COLLEGE STATION, Texas (BVM) – Cincinnati Bengals running back Trayveon Williams knows what being a student-athlete can do to a college student. Playing three seasons for the Texas A&M Aggies football team, Williams understands the pressures and significance of balancing academics and success in college athletics. Now, Williams will look to help the next generation of Aggies as they come through the school as an adjunct professor of a new NIL-centric course for the Texas A&M School of Law.
“I’m a new oncoming professor at Texas A&M Law School,” Williams said in a Twitter discussion. “It’s a blessing to be able to be able to do the things God has blessed me to do and extremely thankful to have met [co-professor] Alex [Sinatra] and extremely thankful for the many opportunities that have arisen from me being at Texas A&M. I’m excited.”
— Trayveon Williams (@TrayveonW) June 28, 2022
The course will be on the NCAA’s new Name, Image and Likeness rules as well as college athletics and athlete advocacy for the law program. While initially a joke by a business law journal, Williams was approached by Sinatra to help her create the class and sign on as her co-professor.
“I went to [his] Twitter and was like ‘His DMs are open I’m just going to slide into those DMs for a professional opportunity,’” Sinatra said on Twitter. “I said ‘Hey I know you saw the tweets, do you want to teach a class with me’ and a couple of days later you were like ‘Hell yeah! Let’s go.”
“When it became something that was real life I was extremely excited by it because I know for me personally I was a college athlete before, I was a student-athlete,” Williams said. “I feel like it is extremely important and extremely beneficial for students, for anyone who’s taking this class, that having a professional athlete and a collegiate athlete in that system who can relate and bring that certain standpoint.”
While the course will be a huge one for college athletes, law students and the Texas A&M community in general, it is also a major positive for Williams who is also an entrepreneur and wants to expand his own brand and help himself become more rounded and recognized as more than an athlete.
“Being more than an athlete is something that I want to build my brand on,” Williams said. “I can’t play football forever, I would love to and if I could play to 100 by God I’d do it if I could, but realistically speaking that is impossible. You have to build those foundations for the avenues after football.”
Williams was a legend for the Aggies during his time in College Station. During his career, Williams rushed for 3,615 yards and 34 rushing touchdowns while catching 66 passes for 561 receiving yards and a receiving touchdown in three seasons with the team. As a junior in 2018, Williams would finish the year with career bests in rushing yards with 1,760, rushing touchdowns with 18, receiving yards with 278, receiving touchdowns with one and total yards with 2,038.
The junior running back would be named second-team All-American by the Associated Press, The Sporting News and CBS Sports after leading the Southeastern Conference in rushing yards and rushing touchdowns and setting new Aggies program records for all-purpose yardage and rushing yards in a season.

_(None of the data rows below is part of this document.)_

ML estimates for real and hypothetical materials

## W<sub>2</sub>Nb<sub>2</sub>Ba<sub>3</sub> (001) [C2/m]
an ML model of the study of adsorption in HSE06+D4 (starting from r2SCAN's structures) results
adsorption energy of H by HSE06+D4: -0.67 eV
Estimates, from a fitted model

Columns: ML-estimated Young's modulus E [GPa]; ML-estimated melting point [K]; ML-estimated volume per atom [Å^3]
Fe6N = 168, 1400, 11.2
Ca2Cu2Nd2O11Zr2 = 185, 2000, 12.4
La0.46Ho2.54NbO7 = 194, 2300, 13.4
Ta2PtN = 312, 2400, 13.5
Cu0.93Ga0.07 = 137, 1200, 11.9
YV3O9 = 73, 1300, 14.1
Hf2V8B9N = 460, 2800, 10.0
TiV2Ga4 = 220, 1500, 14.8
{"formula": "LaSnS4 (lanthanum tin sulfide)", "sg": "I-4, No. 82", "case": "(100) facet", "xc": "ML-r²SCAN", "ionization potential [eV]": 5.9}
{"formula": "CdIn4Al2As4Te4 (112) surface", "sg": "I-4m2, No. 119", "xc": "ML-r²SCAN+rVV10", "ionization potential [eV]": 5.4}
{"formula": "Ca2MgS3 (calcium magnesium sulfide)", "sg": "P-3m1, No. 164", "case": "(0001) facet", "xc": "ML-r²SCAN+rVV10", "ionization potential [eV]": 5.6}
{"formula": "Mg15Te4Se11 (001) surface", "sg": "P2_1, No. 4", "xc": "ML-r²SCAN", "ionization potential [eV]": 6.1}
{"formula": "Ca3Ce2ThN6 (calcium cerium thorium nitride)", "sg": "C2/m, No. 12", "case": "(11-8) facet", "xc": "ML-r²SCAN", "ionization potential [eV]": 3.3}
{"formula": "TlF2", "sg": "I4/mmm", "case": "(101) surface", "xc": "ML-r²SCAN", "ionization potential [eV]": 7.2}
{"formula": "HoIBr2", "sg": "C2/m", "case": "(001) surface", "xc": "ML-r²SCAN+rVV10", "remark": "4f levels left out", "ionization potential [eV]": 7.2}
{"formula": "Ba2Sc2RuF14 (barium scandium ruthenium fluoride)", "sg": "P-1, No. 2", "case": "(2-21) facet", "xc": "ML-r²SCAN", "ionization potential [eV]": 6.5}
Formula  Symmetry  Method  Plasma frequency ωp [eV]
Ni12VSi3  #123  ML-r²SCAN  1.9
IrInTe4  #109  ML-r²SCAN  1.2
Mo8Zr3Mg  #160  ML-r²SCAN  4.5
GaW2  #164  ML-r²SCAN  5.9
GaNi12Ge3  #123  ML-r²SCAN  1.9
Al7La2Ge  #115  ML-r²SCAN  4.6
Mn8InGa  I4/mmm  ML-r²SCAN  3.2
SrPGa  Imm2  ML-r²SCAN  1.5
Bi2Ca5Sb2  #64  ML-r²SCAN+rVV10  1.6
Zn3Ca2Ba  #123  ML-r²SCAN  4.8
Gd10Si8Te3  #191  ML-r²SCAN  2.0
Ni4Sc3O2  #164  ML-r²SCAN  2.7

# Estimates from a network trained on simulations for materials that may not exist (not first-principles results)

Task: estimate the ML-HSE06 with spin–orbit coupling result for the junction between InGaAs (In content 6.25%) and In0.4375Al0.375Ga0.1875As grown on InP(001) (remark: this method failed a lab check).
Answer: electron barrier from the first layer into the second 0.2 eV

Task: estimate the ML-HSE06 with spin–orbit coupling result for Hg0.4375Cd0.1875Zn0.375Te/Hg0.4375Cd0.5625Te on CdTe(001) (remark: this method failed a lab check).
Answer: electron barrier from the first layer into the second -0.1 eV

Compound	Space group	Theory	Result
F₆LiNb	R3̄, rhombohedral	ML-r²SCAN	electronic permittivity by r2SCAN 2.20
Bi2OF4	R-3m	ML-r²SCAN	electronic permittivity 3.91
AgGaOS	Cc	ML-r²SCAN	electronic permittivity by r2SCAN 5.49
Cr₂S₄Sr	Pmmn, orthorhombic	ML-r2SCAN and HSE06	electronic permittivity 6.27
In₂STe	P3m1, trigonal	ML-r2SCAN and r2SCAN+rVV10	electronic permittivity 7.61
F₂Zn	P2₁/c, monoclinic	ML-PBEsol+U	electronic permittivity 2.52
Ba₆N₆OW₂	R3̄, rhombohedral	ML-HSE	electronic permittivity 6.06
AgBi₅Nb₄O₁₈	Cm, monoclinic	ML-r²SCAN	electronic permittivity 5.71
GeO₈Sn₆	I4̄, tetragonal	ML-r²SCAN	electronic permittivity by r2SCAN 5.27
F₁₈Fr₄Ga₃Rb₃Tl₂	R3̄m, rhombohedral	ML-r²SCAN	electronic permittivity by r2SCAN 2.44
Mg2YCr3S8	P-1	ML-r2SCAN and HSE06	electronic permittivity 6.18
BaCd(CO3)F2	Pbcm	ML-r2SCAN and HSE06	electronic permittivity 2.68
Cl₉CrRb₃V₂	P1̄, triclinic	ML-r2SCAN+U+rVV10 and HSE06	electronic permittivity 3.07
Al₄B₄IInO₁₈Sr	P2₁/c, monoclinic	ML-HSE	electronic permittivity 3.03
trirutile O₆Ta₂V	-	ML-r2SCAN+U and HSE06	electronic permittivity 5.75
MoO₃Tl	P1̄, triclinic	ML-HSE06, on the structure from r2SCAN+U	electronic permittivity 5.58
O₅ScSr₂Y	Cmc2₁, orthorhombic	ML-r²SCAN	electronic permittivity 3.80
Cl₁₇Li₁₃	C2, monoclinic	ML-r²SCAN	electronic permittivity 3.04
B₆Li₃Nb₂O₁₈Ta	P1̄, triclinic	ML-r²SCAN	electronic permittivity by r2SCAN 3.62
In₂Mn₆O₉	P3̄1m, trigonal	ML-r²SCAN	electronic permittivity by r2SCAN 4.79
AgNaSe₄Y₂	Pmc2₁, orthorhombic	ML-r²SCAN	electronic permittivity by r2SCAN 6.44
Ge₂NiO₅	P6₃/mmc, hexagonal	ML-PBEsol+U	electronic permittivity 3.93
SrF2	R-3	ML-r²SCAN	electronic permittivity by r2SCAN 2.17
Bi₂Sn₂Te₅	P3̄m1, trigonal	ML-r2SCAN and r2SCAN+rVV10	electronic permittivity 31.7
BaY2Te4	Pnma	ML-r²SCAN	electronic permittivity by r2SCAN 7.43
KCuFe2O4	P-6m2	ML-HSE	electronic permittivity 5.05
S₄SiZn₂	I4̄2m, tetragonal	ML-HSE	electronic permittivity 4.88
AmLaO₄	C2/c, monoclinic	ML-r²SCAN	electronic permittivity 5.86
B₄O₂₈Si₅SnSr₈Zn₂	P2, monoclinic	ML-r²SCAN	electronic permittivity 2.99
BO₅PbV	P3₁21, trigonal	ML-r2SCANh	electronic permittivity 4.11
Bi₃F₁₀Rb	Fm3̄m, cubic	ML-HSE	electronic permittivity 2.87
FeTaO4	Cmmm	ML-r2SCAN+U and HSE06	electronic permittivity 5.31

{"formula": "manganese vanadium fluoride MnV2F12", "sg": "R-3, #148", "xc": "ML-r²SCAN+U", "remark": "without LO-TO splitting", "highest zone-center phonon frequency [cm-1]": 735}
{"formula": "Zr-Ag-Hg compound ZrAgHg", "sg": "Pnma, #62", "xc": "ML-r2SCAN meta-GGA", "remark": "without LO-TO splitting", "highest zone-center phonon frequency [cm-1]": 185}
Predictions of a model fitted to DFT for known or invented materials (not calculations):

| Crystal | Symmetry | Functional | αV/3 at 300 K [10⁻⁶/K] |
|---|---|---|---|
| B2S3 | R3 | ML-r²SCAN | 17 |
| TiN2O6 | P-1 | ML-r²SCAN | 22 |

formula	functional	remark	W<sub>sep</sub> [J/m^2]
NiAl(110) on LiTaO3(10−10) (lithium niobate structure)	ML-r2SCAN+rVV10	this method failed a lab check	1.04
CuAu(101)/Sr<sub>2</sub>TiO<sub>4</sub>(001)	ML-r2SCAN+rVV10	this method failed a lab check	0.92
Sr(001)/PbWO<sub>4</sub>(001)	ML-r2SCAN+rVV10	this method failed a lab check	1.46
NiAl(110)/Ta<sub>2</sub>C(01−12)	ML-r2SCAN+rVV10	this method failed a lab check	3.28
Mg(0001)/ZnWO<sub>4</sub>(010)	ML-r2SCAN+rVV10	this method failed a lab check	1.01
Ir(111) on CoSi2(110) (fluorite structure)	ML-r2SCAN+rVV10	this method failed a lab check	4.69
Pd(001)/B-terminated NbB<sub>2</sub>(0001)	ML-r2SCAN+rVV10	this method failed a lab check	4.29
Cu(001) on Hf-ended SrHfO3(101) (orthorhombic perovskite structure)	ML-r2SCAN+rVV10	this method failed a lab check	1.38
Pd(001)/YTaO<sub>4</sub>(−111)	ML-r2SCAN+rVV10	this method failed a lab check	1.12
Ag(001)/SrMoO<sub>4</sub>(112)	ML-r2SCAN+rVV10	this method failed a lab check	0.59
Al3Sc(111) on HfO2(111) (baddeleyite structure)	ML-r2SCAN+rVV10	this method failed a lab check	1.15
Pb(111)/MoO<sub>3</sub>(100)	ML-r2SCAN+rVV10	this method failed a lab check	0.58
Sn(100)/Sc<sub>2</sub>Si<sub>2</sub>O<sub>7</sub>(110)	ML-r2SCAN+rVV10	this method failed a lab check	0.39
Pt(111)/Si-terminated La<sub>2</sub>SiO<sub>5</sub>(010)	ML-r2SCAN+rVV10	this method failed a lab check	1.01
TiAl(101)/ZnGa<sub>2</sub>O<sub>4</sub>(001)	ML-r2SCAN+rVV10	this method failed a lab check	1.95
Pt<sub>3</sub>Sn(111)/baddeleyite-type ZrO<sub>2</sub>(001)	ML-r2SCAN+rVV10	this method failed a lab check	1.12
Ag(111) on Mo-ended MoB2(0001) (rhombohedral MoB2 structure)	ML-r2SCAN+rVV10	this method failed a lab check	3.09
In(101)/PbF<sub>2</sub>(111)	ML-r2SCAN+rVV10	this method failed a lab check	0.41
Au(111)/La<sub>2</sub>SiO<sub>5</sub>(−101)	ML-r2SCAN+rVV10	this method failed a lab check	0.73
CuPd(110)/Ga-terminated Ti<sub>2</sub>GaC(0001)	ML-r2SCAN+rVV10	this method failed a lab check	3.59
TiN(001)/AlF<sub>3</sub>(01−12)	ML-r2SCAN+rVV10	this method failed a lab check	0.59
Mo(110)/O-terminated PtCoO<sub>2</sub>(0001)	ML-r2SCAN+rVV10	this method failed a lab check	4.52
Ga(010)/NaTaO<sub>3</sub>(010)	ML-r2SCAN+rVV10	this method failed a lab check	0.58
Nb(110) on PtSi(210) (MnP structure)	ML-r2SCAN+rVV10	this method failed a lab check	3.73
W(110)/MoC(10−10)	ML-r2SCAN+rVV10	this method failed a lab check	6.05
Rh(001)/TiAl-terminated Ti<sub>3</sub>AlC(111)	ML-r2SCAN+rVV10	this method failed a lab check	6.29
Al(111) on MoC(10−10) (tungsten carbide structure)	ML-r2SCAN+rVV10	this method failed a lab check	3.57
Cu(001) on LiCl(001) (rock salt structure)	ML-r2SCAN+rVV10	this method failed a lab check	0.41
Mo(110) on NbB(010) (CrB structure)	ML-r2SCAN+rVV10	this method failed a lab check	4.85
K(110)/α-cristobalite-type SiO<sub>2</sub>(101)	ML-r2SCAN+rVV10	this method failed a lab check	0.22
Cu(001)/O-terminated PdCoO<sub>2</sub>(0001)	ML-r2SCAN+rVV10	this method failed a lab check	2.95
Ag(111)/WC-terminated W<sub>2</sub>C(110)	ML-r2SCAN+rVV10	this method failed a lab check	2.45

Neural-network predictions for possibly hypothetical materials (not simulated directly).

When the InAlP (In fraction 0.75)/GaAs heterojunction, (110) orientation, at the in-plane lattice constant of GaAs0.625P0.375 is calculated with ML-HSE06 + spin-orbit coupling (remark: this method failed a lab check), the valence band discontinuity ΔEv (positive if higher in In0.75Al0.25P) is -0.47 eV. When the SiGe (Ge fraction 0.90625)/Si0.71875Ge0.1875Sn0.09375 heterojunction, (110) orientation, at the in-plane lattice constant of GaAs is calculated with ML-HSE06 + spin-orbit coupling (remark: this method failed a lab check), the valence band discontinuity ΔEv (positive if higher in Si0.09375Ge0.90625) is 0.32 eV. We ran ML-HSE06 + spin-orbit coupling on the Ge/Hg0.3125Zn0.6875Se0.6875Te0.3125 heterojunction, (001) orientation, at the in-plane lattice constant of GaAs (remark: this method failed a lab check) and found that its valence band discontinuity ΔEv (positive if higher in Ge) is 0.56 eV. We ran ML-HSE06 + spin-orbit coupling on the AlGaN (Al fraction 0.0625)/In0.125Al0.8125Ga0.0625N heterojunction, (0001) orientation, at the in-plane lattice constant of AlN (remark: this method failed a lab check) and found that its valence band discontinuity ΔEv (positive if higher in Al0.0625Ga0.9375N) is 0.42 eV.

Estimates, from a fitted model

ML-estimated bandgap [eV]:
Tl3Ni3AsSe3S3 is 0.88
Ga(BrO3)3 is 4.85
Rb3Na2SnAs3 is 0.76
Ba2(HF2)(PF6)F2 is 9.89
Sr0.85Ba0.15SiN2 (P21/c) is 4.12
Na2WO3 is 1.55
MoHRhO5 is 2.01
SmYbO3 is 4.20
Si0.7Sn0.3 is 0.77
Cs2Na2GeO4 is 4.44
Fe2.4939Al0.2771Mn0.203O4 (Fd-3m, #227) is 1.70
Ag2ZrF2(SO3)2 is 3.53
CuIn0.42Ga0.58Se2 is 1.31
HfSe0.1S1.9 is 1.82
AgSbO2 (C2/c, #15) is 2.57
Cd2ZnSe3 is 1.96
KBeAs is 1.64
YbDyS3 is 1.93
ZnLa2Te5O14 is 3.85
CdFeSe2 is 1.40
Sr2NaCu3Se5 is 0.79
Se3Mo2O12 is 3.12
Tl2GePdSeS4 is 1.59
Cs0.1Ag0.9Cl is 3.02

Surrogate-model predictions (not first-principles results):

ML-r2SCAN run on KTlGa₂F₈ [No. 82] finished: E_coh (SOC) = 4.0 eV per atom
ML-r2SCAN run on Zr3Al10Bi2Pd16Pt6 [P-62m] finished: energy of the lowest-lying plasmon = 15 eV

Machine-learning estimates for materials that may not exist.

At the ML-r2SCAN meta-GGA level, Ge$_3$P$_4$ (Fdd2) shows an electronic band gap at the r2SCAN level without SOC of 0.7 eV. According to ML-r2SCAN meta-GGA, Gd$_2$Ba$_4$O$_9$C (Cm) has an electronic band gap at the r2SCAN level without SOC of 3.6 eV. At the ML-r2SCAN meta-GGA level, AlPbKF$_6$ (C2) shows an electronic band gap at the r2SCAN level without SOC of 5.9 eV. At the ML-r2SCAN meta-GGA level, RaTeS$_2$ (P$\bar{4}$2$_1$m) shows an electronic band gap at the r2SCAN level without SOC of 1.5 eV. According to ML-r2SCAN meta-GGA, CoThSb (F$\bar{4}$3m) has an electronic band gap at the r2SCAN level without SOC of 0.8 eV. According to ML-r2SCAN meta-GGA, TaCsOCl$_4$ (C2/m) has an electronic band gap at the r2SCAN level without SOC of 3.2 eV. At the ML-r2SCAN meta-GGA level, AgCsH$_2$ (I$\bar{4}$2d) shows an electronic band gap at the r2SCAN level without SOC of 2.9 eV. According to ML-r2SCAN meta-GGA, Be$_3$ZnCsF$_9$ (P$\bar{6}$c2) has an electronic band gap at the r2SCAN level without SOC of 7.0 eV. According to ML-r2SCAN meta-GGA, TaCa$_4$LiNa$_2$O$_8$ (R$\bar{3}$c) has an electronic band gap at the r2SCAN level without SOC of 4.6 eV. According to ML-r2SCAN meta-GGA, NbO$_5$As (P4/n) has an electronic band gap at the r2SCAN level without SOC of 3.8 eV. According to ML-r2SCAN meta-GGA, Bi$_2$SnPo$_4$ (R$\bar{3}$m) has an electronic band gap at the r2SCAN level without SOC of 0.3 eV. According to ML-r2SCAN meta-GGA, Al$_2$Sc$_2$RbH$_8$N$_7$ (Cm) has an electronic band gap at the r2SCAN level without SOC of 3.3 eV. At the ML-r2SCAN meta-GGA level, SrS2F10 (C2/c) shows an electronic band gap at the r2SCAN level without SOC of 5.1 eV. According to ML-r2SCAN meta-GGA, Ge14H18O8 (P21) has an electronic band gap at the r2SCAN level without SOC of 2.9 eV. At the ML-r2SCAN meta-GGA level, V$_2$AcCsO$_7$ (P4/mmm) shows an electronic band gap at the r2SCAN level without SOC of 3.0 eV. According to ML-r2SCAN meta-GGA, Pb$_2$PaUNa$_2$O$_9$ (Pna2$_1$) has an electronic band gap at the r2SCAN level without SOC of 1.8 eV. According to ML-r2SCAN meta-GGA, Mg15Sn16GeP32 (I-4) has an electronic band gap at the r2SCAN level without SOC of 0.7 eV. According to ML-r2SCAN meta-GGA, BaAg2SiSe3O (P1) has an electronic band gap at the r2SCAN level without SOC of 1.0 eV. According to ML-r2SCAN meta-GGA, CoCeF$_6$ (R$\bar{3}$) has an electronic band gap at the r2SCAN level without SOC of 1.0 eV. At the ML-r2SCAN meta-GGA level, B6 H2 O11 Zn1 (C2/c) shows an electronic band gap at the r2SCAN level without SOC of 6.3 eV. At the ML-r2SCAN meta-GGA level, S12H8Cl6Se2 (Cm) shows an electronic band gap at the r2SCAN level without SOC of 2.0 eV. According to ML-r2SCAN meta-GGA, BaNaP$_3$O$_9$ (P2$_1$2$_1$2$_1$) has an electronic band gap at the r2SCAN level without SOC of 6.3 eV. According to ML-r2SCAN meta-GGA, ScSeI (Pmmn) has an electronic band gap at the r2SCAN level without SOC of 1.6 eV. According to ML-r2SCAN meta-GGA, Sr$_3$O$_6$S (P2$_1$/c) has an electronic band gap at the r2SCAN level without SOC of 4.0 eV.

In the 2019 Draft, Williams would be selected by the Cincinnati Bengals in the sixth round with the No. 182 pick. During his three-year NFL career, Williams has played in 26 games with the Bengals recording 208 rushing yards on 41 carries while averaging 5.1 yards per attempt.
The course is scheduled to begin in the spring of 2023 and it will take place after the Super Bowl so Bengals fans will not have to worry about the possibility of Williams missing games. While Williams’ NFL career is still ongoing, he will have the opportunity to potentially jumpstart a new profession once his playing days are over.
“I’m excited. I can’t tell you how excited I am for this opportunity,” Williams continued. “I went to Texas A&M and everything I did there and everyone I met and just the opportunities of the Aggie Network. This is a prime example of the Aggie Network in full fledged. You can’t make this stuff up, you really can’t.”